### Exercise details:
Please copy every line from the following entries in which the word "rhombohedral" appears.

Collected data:

First-principles data

DFT (PBEsol) gives the (001) face of Pt3Au in C2/c, No. 15 (9.1 Å thick layer) a mean distance to the nearest neighbour of 2.745 Å, a distance between the film's outermost nuclei of 7.173 Å and a shortest distance between two atoms of 2.694 Å.

r²SCAN+rVV10 gives the (001) face of copper (14.3 Å thick layer) a surface energy of 2.06 J/m2. Experimentally, Cu (Fm-3m) has a mean surface energy of 1.67 J/m².

HSE06@PBE predicts that a neutral missing oxygen atom (site 2 of 3) in ordered Sn0.75Ge0.25O2 in Cmmm, No. 65 (24 atoms per supercell) has a calculated widest gap near the Fermi level of 2.670 eV and a calculated gap between filled and empty levels of 2.670 eV.

HSE06@PBE predicts that CsPbCl2F in Cmmm, No. 65 has a calculated band gap of 3.28 eV.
| crystal | symmetry | theory | theoretical smallest direct gap from G0W0 with spin-orbit coupling [eV] | theoretical offset of the smallest direct gap above the band gap in G0W0 with SOC [eV] |
|---|---|---|---|---|
| anticotunnite Li2O | - | G0W0 from r2SCAN | 9.06 | 0.00 |
| AlP | P-3m1 | G0W0 from r2SCAN | 2.81 | 1.00 |
| WSeCl4 | I4 | G0W0 from r2SCAN (with r2SCAN's spin-orbit coupling added) | 3.30 | 0.05 |
| SiC | Pbca | G0W0 from r2SCAN | 4.25 | 0.39 |
| RuW2Se4 | P-1 | G0W0 from r2SCAN (with r2SCAN's spin-orbit coupling added) | 1.03 | 0.09 |
| MgBeTe2 | I-42d | G0W0 from r2SCAN (with r2SCAN's spin-orbit coupling added) | 3.27 | 0.00 |
| Ba4Ta2S9 | P2/c | G0W0 from r2SCAN (with r2SCAN's spin-orbit coupling added) | 2.73 | 0.17 |
| cubic Mg3N2 | - | G0W0 from r2SCAN | 3.29 | 0.00 |
| Mg3CdS4 | Pm-3m | G0W0 from r2SCAN (with r2SCAN's spin-orbit coupling added) | 2.83 | 0.89 |
| K5Bi4InSe2S8 | R-3m | G0W0 from r2SCAN (with r2SCAN's spin-orbit coupling added) | 1.72 | 0.02 |
| ZnTa2O6 | Pbcn | G0W0 from r2SCAN (with r2SCAN's spin-orbit coupling added) | 5.21 | 0.00 |
| LiScHf4Zr15O39 | P1 | G0W0 from r2SCAN (with r2SCAN's spin-orbit coupling added) | 2.70 | 0.00 |
| LiTiO2F | C2/m | G0W0 from r2SCAN | 6.06 | 0.01 |
| K7LiPb8O12 | R3 | G0W0 from r2SCAN (with r2SCAN's spin-orbit coupling added) | 2.82 | 0.02 |
| BeHgGe2As4 | I-4 | G0W0 from r2SCAN (with r2SCAN's spin-orbit coupling added) | 0.79 | 0.00 |
| CaPbS2 | P4/mmm | G0W0 from r2SCAN (with r2SCAN's spin-orbit coupling added) | 0.58 | 0.00 |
DFT results

According to PET-MAD-S 1.6 (machine-learned potential), triclinic PbGeSi14C4 (P1) has a modulus of rigidity (Hill average) of 70.14 GPa, an E_Hill of 173.1 GPa, a highest phonon frequency at q = 0 for the cell used in the calculation of 728.5 cm⁻¹, a mixing enthalpy with respect to Cm GeSi7C2 and Cm PbSi7C2 of 2.020 meV atom⁻¹, a polycrystalline Poisson's ratio ν (Hill average) of 0.234 and an isotropic aggregate VP of 7.503 km/s.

DFT results

* AlFH2 (No. 123): SevenNet-0 (machine-learned potential) ΔHf -1.04 eV per atom
* Mo2SSeTe2 (No. 156): rev-vdW-DF2 (remark: doubtful: the gap is so narrow that the bands may be crossed or inverted) computed electronic band gap 0.09 eV
* GeN8Si2Sn3 (No. 6), -1.5% uniaxial strain along [010]: HSE06@PBE computed smallest direct gap 2.285 eV
* B6La (No. 221): DFT (PBE) volume per atom 10.3 A^3/atom; vs expt.: volume 10.26 Å³/atom (diffraction)
* C2Ge3Si4Zr (No. 160): SevenNet-0 (machine-learned potential) (remark: doubtful: it includes the strain energy of another functional's geometry) ΔHf 0.19 eV per atom
* O4SiTi (No. 65), +4.5% uniaxial strain along [001], other dimensions held: revPBE computed electronic band gap 1.06 eV
* ordered NiSi0.25Ge0.75 (No. 6), +3% biaxial strain in the (100) plane, other dimensions held: DFT (PBE) DOS within ~0.2 eV of EF 0.325 states/eV per atom, average in-plane stress (tensile positive) 7.259 GPa
* Ge2NiPd (No. 26): DFT (PBEsol) maximum first-shell Ge–neighbour separation r_max 2.870 Å
* C2SiTi (No. 160), -1.5% biaxial strain in the (0001) plane: PET-OMat-S+D3(BJ) (machine-learned potential) (remark: without LO-TO splitting) top zone-centre optical mode 770 cm-1
* GeO2 (No. 56): DFT (PBEsol) computed smallest direct gap 2.979 eV; vs expt.: GeO2 (rutile, P42/mnm): optical gap 5.35 eV (direct-allowed transition)
* Mn3Sn (No. 194), spins alternating (0001) planes: DFT (PBEsol) magnetization M 0.00 Bohr magnetons per atom
* AlN3Sc2 (No. 164): SevenNet-0 (machine-learned potential) ΔHf -1.66 eV per atom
First-principles data

Formula	Symmetry	Theory	Remark	Volume [Å³/atom]	experimental value
Mo2C	Pbcn	BEEF-vdW	-	12.6	-
Ti3Na2O7	P21/m, no. 11	HSE06+D3	-	11.6	volume 12.16 Å³/atom (diffraction)
Pd2MnSn	Fm-3m	B3LYP	-	17.4	volume 16.25 Å³/atom (diffraction)
Sn3Hf5	P63/mcm, no. 193	r²SCAN+D4	-	21.7	volume 22.19 Å³/atom (diffraction)
cubic NbC	-	PET-OMat (a learned potential that was trained on PBE), at its own relaxed structure and not DFT's	-	11.4	volume 11.16 Å³/atom (diffraction)
CeCoIn5	P4/mmm	r²SCAN+rVV10	-	22.6	volume 22.80 Å³/atom (diffraction)
Fe2BP3O12	P63/m, no. 176	HSEsol	-	11.4	volume 11.49 Å³/atom (293 K, diffraction)
Ta2MgBa3O9	P-3m1, no. 164	rev-vdW-DF2	-	13.7	volume 13.65 Å³/atom (diffraction)
orthorhombic HfPbO3	Pbam, no. 55	r²SCAN	-	14.1	volume 13.97 Å³/atom (diffraction)
Mo10Ag6O33	P-1, no. 2	B3LYP	it relaxed far from the starting structure	15.4	volume 13.71 Å³/atom (diffraction)
chalcopyrite InCuS2	I-42d, no. 122	r²SCAN	-	21.2	volume 21.04 Å³/atom (diffraction)
tetragonal PdS	-	r²SCAN+rVV10	-	17.2	volume 17.08 Å³/atom (diffraction)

Computed values

When Al2CaS4 (space group #97) is calculated with SG4, the static dielectric constant κ is 12. We ran DFT-PBEsol on Hf2N2Se (space group #194) and found that its static dielectric constant κ is 21.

Calculated properties

| Formula | Space group | Case | Functional | Remark | Result |
|---|---|---|---|---|---|
| In2TeO6 | P312 | (10-12) surface | r2SCAN | may be polar | surface energy 1.25 J/m2 |
| Be₆SiO₈ | Pmn2₁ | - | r2SCAN | - | net magnetic moment 0.00 μB/atom |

Simulation summary

- Mn₂CdBr₆ (P3̄1m), two-dimensional structure, 1 layer: r²SCAN+rVV10 electron affinity 3.77 eV
- Zn₃CdMgTe₅, (010) surface slab, about 9 Å thick (on the ordered crystal's own axes): HSE ionization potential 5.85 eV
- Ba2CuO3 (Immm), Bi substituting for Cu, 1 in 5: HSE substitution energy -0.31 eV
- Ga₅FeRu₄ (P4/mmm), (101)-oriented surface, 11.7 Å film: HSE net moment 0.40 μB per atom
- AgCuNi₂Co₂Al₂ (Cmmm): r²SCAN density of states within about 0.4 eV of the Fermi level 0.632 states/eV per atom, spin polarisation near the Fermi level -49.00 %, largest spin moment on one atom 1.270 μB
- Hg₂Cd₂STe₃ (Cm), (010)-oriented surface, 4.5 Å film: HSE electron affinity 3.48 eV
- Y₆As₅Bi (C2/m): GGA-PBEsol volume 24.8 Å³ per atom
- CdHg4Te5 (I-4), Sb substituting for Te (next to 4 Hg), 1 in 15: GGA-PBEsol substitution energy 0.88 eV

Computed values

| formula | symmetry | system | method | result |
|---|---|---|---|---|
| Cu$_{2}$Se$_{2}$Tl | I4/mmm | - | PBE | density of states within about 0.2 eV of the Fermi level 0.487 states/eV per atom |
| ordered Ca$_{0.5}$Ba$_{0.5}$SnO$_{3}$ | P4/mmm | in the CaPbSn$_{2}$O$_{6}$ lattice | MS2 | computed band gap 2.0 eV |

With hybrid DFT (HSE06), we obtain for CaY2Au3 in P4/mmm a DOS near EF (about ±0.4 eV) of 0.483 states/eV per atom.
Calculations on a cadmium-for-gold substitution in YAu₄ in C2/m (substitution level 1/24) with DFT (PBEsol) yield a DOS near EF (about ±0.4 eV) of 0.246 states/eV per atom.
Calculations on a zinc-for-indium substitution (site 2 of 3) in Ca₂AgIn₈ in P4/mmm (substitution level 1/32) with BEEF-vdW yield a DOS near EF (about ±0.4 eV) of 0.444 states/eV per atom.
With DFT (PBEsol), we obtain for Ge substituting for V in V in Im-3m (1 in 32) a DOS near EF (about ±0.4 eV) of 1.487 states/eV per atom.
With DFT (PBEsol), we obtain for Cd substituting for Ga in MnCoGa2 in I4/mmm (1 in 16) a DOS near EF (about ±0.4 eV) of 0.698 states/eV per atom, a net spin magnetic moment per cell of 0.001 Bohr magnetons and a maximum site-projected spin moment of 2.717 Bohr magnetons.
Calculations on Ca2CuO3 in Immm with SOGGA yield a DOS near EF (about ±0.4 eV) of 0.127 states/eV per atom.
Calculations on a neutral vacancy on the titanium sublattice in TiMnGaC in P6̄m2 (32 atoms/cell) with DFT (PBEsol) yield a DOS near EF (about ±0.4 eV) of 0.595 states/eV per atom, a spin polarization near EF of -15.44 %, a net spin magnetic moment per cell of 8.818 Bohr magnetons and a maximum site-projected spin moment of 1.549 Bohr magnetons.
Calculations on a neutral vacancy on the germanium sublattice in TiVGe in I4/mmm (30 atoms/cell) with DFT (LDA) yield a DOS near EF (about ±0.4 eV) of 0.761 states/eV per atom.
Calculations on LuAu₃ in Pmmn with r2SCAN+rVV10 yield a DOS near EF (about ±0.4 eV) of 0.328 states/eV per atom.
Calculations on an indium-for-zinc substitution in TaNi₉Zn₂ in P4/mmm (substitution level 1/8) with DFT (PBEsol) yield a DOS near EF (about ±0.4 eV) of 0.966 states/eV per atom, a spin polarization near EF of -26.24 %, a net spin magnetic moment per cell of 6.61 Bohr magnetons and a maximum site-projected spin moment of 0.409 Bohr magnetons.
Calculations on Fe₂Co₂Pd₄AsP₃ in Fmm2 with hybrid DFT (HSE06) yield a DOS near EF (about ±0.4 eV) of 0.351 states/eV per atom.
Calculations on L10 AuCu in P4/mmm with DFT (r2SCAN) yield a DOS near EF (about ±0.4 eV) of 0.287 states/eV per atom.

When Ga1 Hg1 In1 Te4 (Ama2) is calculated with mBJ, the electron effective mass m* is 0.19 m_e. When Mg2SeTe (R3m) is calculated with WC, the electron effective mass m* is 0.19 m_e. We ran DFT (r2SCAN) on Cu1 H2 K1 O2 (C2) and found that its electron effective mass m* is 0.86 m_e. We ran DFT (PBEsol) on thortveitite-type In2Si2O7 (ε_[100] = +2.4%, uniaxial) and found that its electron effective mass m* is 0.35 m_e. When Ba1 S3 Zr1 (P3m1) is calculated with optB88-vdW, the electron effective mass m* is 0.90 m_e. When F2 Na4 S2 Sr1 (P4/mmm) is calculated with PBE+D3(BJ), the electron effective mass m* is 0.49 m_e. When a free-standing 2D crystal of ordered MoSe0.5S1.5 (+1.6% uniaxial strain along the shortest lattice vector) is calculated with DFT (PBEsol), the electron effective mass m* is 0.47 m_e. When MgZn5O6 (P3m1) (+2% biaxial strain in the (0001) plane) is calculated with DFT (PBEsol), the electron effective mass m* is 0.17 m_e.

Q: What does a fit to the RPA's screening (on r2SCAN's bands) give for clinopyroxene CaZnGe2O6 [C2/c]?
A: The inverse screening length μ is 1.42 Å⁻¹.

Task: estimate the a fit to the RPA's screening (on r2SCAN's bands) result for rhombohedral perovskite CsGeCl3.
Answer: inverse screening length μ 1.17 Å⁻¹

Q: What does a fit to the RPA's screening (on r2SCAN's bands) give for chalcopyrite CuAlS2?
A: The inverse screening length μ is 1.29 Å⁻¹.

Task: estimate the a fit to the RPA's screening (on r2SCAN's bands) result for rhombohedral KNa4Cl5 [R-3m].
Answer: inverse screening length μ 1.26 Å⁻¹

Q: What does a fit to the RPA's screening (on r2SCAN's bands) give for defect chalcopyrite HgAl2Se4 [I-4]?
A: The inverse screening length μ is 1.19 Å⁻¹.

Q: What does a fit to the RPA's screening (on r2SCAN's bands) give for orthorhombic Ca2(PO4)I [Pbcm]?
A: The inverse screening length μ is 1.38 Å⁻¹.

Q: What does a fit to the RPA's screening (on r2SCAN's bands) give for cubic Ca26MgO27 [Fm-3m]?
A: The inverse screening length μ is 1.41 Å⁻¹.

Q: What does a fit to the RPA's screening (on r2SCAN's bands) give for PbMg2I6 [P-3m1]?
A: The inverse screening length μ is 1.15 Å⁻¹.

### Answer space:
Task: estimate the a fit to the RPA's screening (on r2SCAN's bands) result for rhombohedral perovskite CsGeCl3.
Task: estimate the a fit to the RPA's screening (on r2SCAN's bands) result for rhombohedral KNa4Cl5 [R-3m].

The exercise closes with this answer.